** EXERCISE **
Using the text below about living in the present, state which three-word truth the writer felt had settled upon them in their sleep.

** STUDY TEXT **
= = = = =

I woke up one morning recently and I felt that this truth had settled upon me in my sleep somehow: This Is It.

My life is happening right now. And I’m choosing to participate in it RIGHT NOW. Every messy, non-perfect part of it. My mind can trick me into a an imaginary time line that says ‘things will be better when…..’ or ‘I can be happy when…..’

when the baby can sit

when the baby is older

when life is more organised

when I can socialise more

when I can sleep more

when Pup goes to school

when we can walk everywhere

when we can go on holiday

when I’m skinny

when I can go back to work

when we get a pay rise

when…when…when……..

The list is endless, right?!

It’s an effort to stay in this place of NOW – of fully participating in life in the present and messy moment, and not waiting for the ‘if/whens’. Can I pull it off all the time? No, it’s hard. Yet it is worth the effort. There’s no fantasy future where all the parts of your life are tied up into neat little bows. The journey and the struggle is real. And, two seemingly opposing things can be true at the same time – more on that in the next post.

Can you be aware of your ‘life will be better when….’ thoughts, and challenge them by waking up into the present moment? Just gently focusing on your senses, what you can feel, hear and see? What can you pay attention to that brings you in to this RIGHT NOW moment in your life?

= = = = =

** DATA BELOW **
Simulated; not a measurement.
{"formula": "Ba2Fe6O11", "space_group": "Pnnm", "property": "relaxed structure and formation energy", "method": {"name": "r²SCAN+U (U = 2.5 eV on Fe)", "program": "dft", "known_error": "On oxides and halides with a U in our tests, it missed measured formation enthalpies by 0.03 eV per atom and volumes by 1% on average. Its competing phases and elements may have used any of our builds. Put on one zero, their energies agreed within 0.13 meV per atom in nine of ten, but about one magnetic run in fifty ended in another state."}, "notes": ["The hull is built from a list of measured and predicted phases of these elements, in the same method. Most of those were relaxed by a learned potential and then loosely by DFT, which in a few left the potential's cell as it was.", "The energies of the metals with a U, and of O₂, F₂ and Cl₂, each have a shift that is fitted to measured formation enthalpies.", "A label such as Ba1 counts that element's sites, in the structure's order.", "The formation energy is relative to bcc Ba, Fe's fitted energy and O₂'s fitted energy.", "Our list of phases has no other structure of this formula, so none was compared.", "In our tests on oxides, the gap in r²SCAN with a U missed measured ones by 0.5 eV on average, and was about as often too wide as too narrow.", "r²SCAN+U can choose the wrong magnetic order, or give one to a crystal that really has none."], "caution": "Some of these results are doubtful; see the notes after them.", "values": {"formation_energy_eV_per_atom": -2.045, "energy_above_hull_meV_per_atom": 10, "band_gap_eV": 2.2, "gap_is_direct": true, "least_direct_gap_eV": 2.2, "density_g_per_cm3": 4.88, "volume_Å3_per_atom": 14.08, "magnetic_order": "antiferromagnetic", "kind_of_order_is_decided_in_this_method": true, "net_moment_μB_per_formula_unit": 0.0, "dimensions_of_bonding": 3, "is_polar": false, "nearest_neighbours_Å": {"Fe–O": 1.85, "Ba–O": 2.64}, "neighbours": {"Ba1": "10 O at 2.74 to 3.28 Å", "Ba2": "7 O (6 at 2.64 to 2.82 and 1 at 3.21 Å) [2 more O at 3.48 Å]", "Fe1, Fe2 and Fe3": "6 O at 2.00 to 2.10 Å [FeO₆ octahedron, angles 84 to 96°]", "Fe4 and Fe5": "4 O at 1.85 to 1.91 Å [FeO₄ tetrahedron, angles 102 to 118°]", "O1": "2 Fe at 1.88 Å (158° apart) and 3 Ba (1 at 2.77, 1 at 3.21 and 1 at 3.28 Å)", "O2, O6 and O7": "3 Fe at 1.85 to 2.10 Å and 1 Ba at 2.75 to 2.95 Å", "O3": "3 Fe (1 at 2.00 and 2 at 2.03 Å) and 1 Ba at 2.64 Å", "O4": "2 Fe at 1.85 Å (138° apart) and 2 Ba at 2.86 and 3.25 Å", "O5": "2 Fe at 1.87 and 1.88 Å (116° apart) and 2 Ba at 2.74 and 2.82 Å"}, "shortest_distances_of_other_pairs_Å": {"Fe–Fe": 2.96, "Ba–Fe": 3.48}, "lowest_mixture_of_other_formulas": [{"formula": "BaFe4O7", "space_group": "P6_3/m", "share_of_atoms": 0.632, "formation_energy_eV_per_atom": -1.986, "structure_is_from": "the Materials Project"}, {"formula": "BaFe2O4", "space_group": "Cmc2_1", "share_of_atoms": 0.368, "formation_energy_eV_per_atom": -2.172, "structure_is_from": "the Materials Project"}], "energy_above_that_mixture_meV_per_atom": 10}, "measured": ["The calculation began from the structure of COD 1004046 (doi:10.1016/0022-4596(79)90213-5).", "Measured: volume 13.97 Å³/atom (diffraction)."], "structure": {"cell": {"a": 5.193, "b": 23.08, "c": 8.928}, "sites": [["Ba", "4g", -0.0318, 0.1541, 0], ["Ba", "4g", 0.3891, 0.3598, 0], ["Fe", "2a", 0, 0, 0], ["Fe", "2c", 0, 0.5, 0], ["Fe", "4e", 0, 0, 0.3317], ["Fe", "8h", 0.0082, 0.5735, 0.3222], ["Fe", "8h", 0.1145, 0.7142, 0.2062], ["O", "4g", 0.0621, 0.7038, 0], ["O", "4g", 0.3232, 0.9454, 0], ["O", "4g", 0.33, 0.545, 0], ["O", "8h", 0.0115, 0.3463, 0.3202], ["O", "8h", 0.0291, 0.2144, 0.2621], ["O", "8h", 0.1457, 0.0504, 0.1632], ["O", "8h", 0.1797, 0.4513, 0.1579]], "relaxed_in": "r²SCAN+U (U = 2.5 eV on Fe)", "before_relaxation": {"source": "a measured one from the Crystallography Open Database", "space_group": "Pnnm", "cell": {"a": 5.181, "b": 23.024, "c": 8.9}, "sites": [["Ba", "4g", 0.097, 0.154, 0], ["Ba", "4g", 0.3871, 0.3597, 0], ["Fe", "2a", 0, 0, 0], ["Fe", "2c", 0, 0.5, 0], ["Fe", "4e", 0, 0, 0.3321], ["Fe", "8h", 0.0089, 0.5736, 0.3219], ["Fe", "8h", 0.1151, 0.7144, 0.2064], ["O", "4g", 0.0651, 0.7047, 0], ["O", "4g", 0.3191, 0.9452, 0], ["O", "4g", 0.3282, 0.5445, 0], ["O", "8h", 0.01, 0.3458, 0.3181], ["O", "8h", 0.0243, 0.2146, 0.2634], ["O", "8h", 0.1485, 0.0506, 0.1621], ["O", "8h", 0.1794, 0.4516, 0.1571]]}}, "notes_on_the_results": {"notes": ["DFT reaches this structure both by itself and after a learned potential has taken the relaxation's first steps. No distortion of lower symmetry was looked for, except any that an order of spins or orbitals brings, so the crystal may be unstable against one.", "The crystal's relaxation moved far from the starting structure.", "Through its 10 O, Ba1 shares a face with 1 Fe, edges with 2 Ba and 8 Fe, and corners with 4 Ba and 4 Fe. Through its 7 O, Ba2 shares edges with 5 Fe, and corners with 6 Ba and 7 Fe. Through its 4 to 6 O, each Fe shares faces with 0 to 2 Ba, edges with 0 to 3 Ba and 0 to 4 Fe, and corners with 0 to 3 Ba and 4 to 8 Fe (Fe–O–Fe 113 to 158°).", "The relaxed crystal is itself among the listed phases, one from the Materials Project, and the Materials Project or the COD lists a sample in its space group.", "A non-collinear magnetic order, of which none was calculated, is likely to be lower.", "In its magnetic order, a distortion shifts atoms by up to 0.03 Å, which is averaged out in the structure that is given. Before that averaging, Fe1 has 6 O (2 at 1.99, 2 at 2.04 and 2 at 2.10 Å); Fe2 has 6 O (2 at 2.00, 2 at 2.01 and 2 at 2.05 Å).", "Occupations of the d shells' natural orbitals, out of 1 for each spin, with U = 2.5 eV on Fe: Fe1, majority 1.00 × 3, 0.99 × 2 and minority 0.28, 0.24, 0.10, 0.09, 0.08; Fe2, majority 1.00 × 3, 0.99 × 2 and minority 0.28, 0.25, 0.09, 0.08 × 2; Fe3, majority 1.00 × 3, 0.99, 0.98 and minority 0.27 × 2, 0.09 × 2, 0.08; Fe4, majority 0.99 × 5 and minority 0.24, 0.22, 0.21, 0.14, 0.13. Other sites are left out.", "The band gap is direct, at the zone-boundary point k = (0.5, 0, 0.5). The valence bands are as high at a point near k = (0.29, 0.17, 0), to within 0.01 eV. Here k is in the reciprocal axes of the conventional cell."]}, "run_times": {"relaxation_and_ground_state": ["The learned potential PET-OMat, first guess at the structure, which DFT may not use (76 atoms): 18 s on 4 vCPUs (AMD EPYC).", "r²SCAN+U single point, 94 runs: from 20 s to 3.2 min (both of those: 76 atoms, 15 k-points, spin-polarised, light settings) on 16 vCPUs, summing to 77 min.", "r²SCAN+U relaxation, 6 runs (76 atoms, spin-polarised): from 45 s (15 k-points, 5 steps) to 4.8 min (15 k-points, 6 steps) on 16 vCPUs, summing to 14 min.", "r²SCAN+U single point with band energies, 2 runs (76 atoms, 48 k-points, spin-polarised): 3.0 min (bands at 22 k-points) and 4.0 min (bands at 37 k-points) on 16 vCPUs (AMD EPYC).", "Together these used 26 vCPU-hours."]}}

= = = = =

** RESULT OF THE EXERCISE **
"This Is It."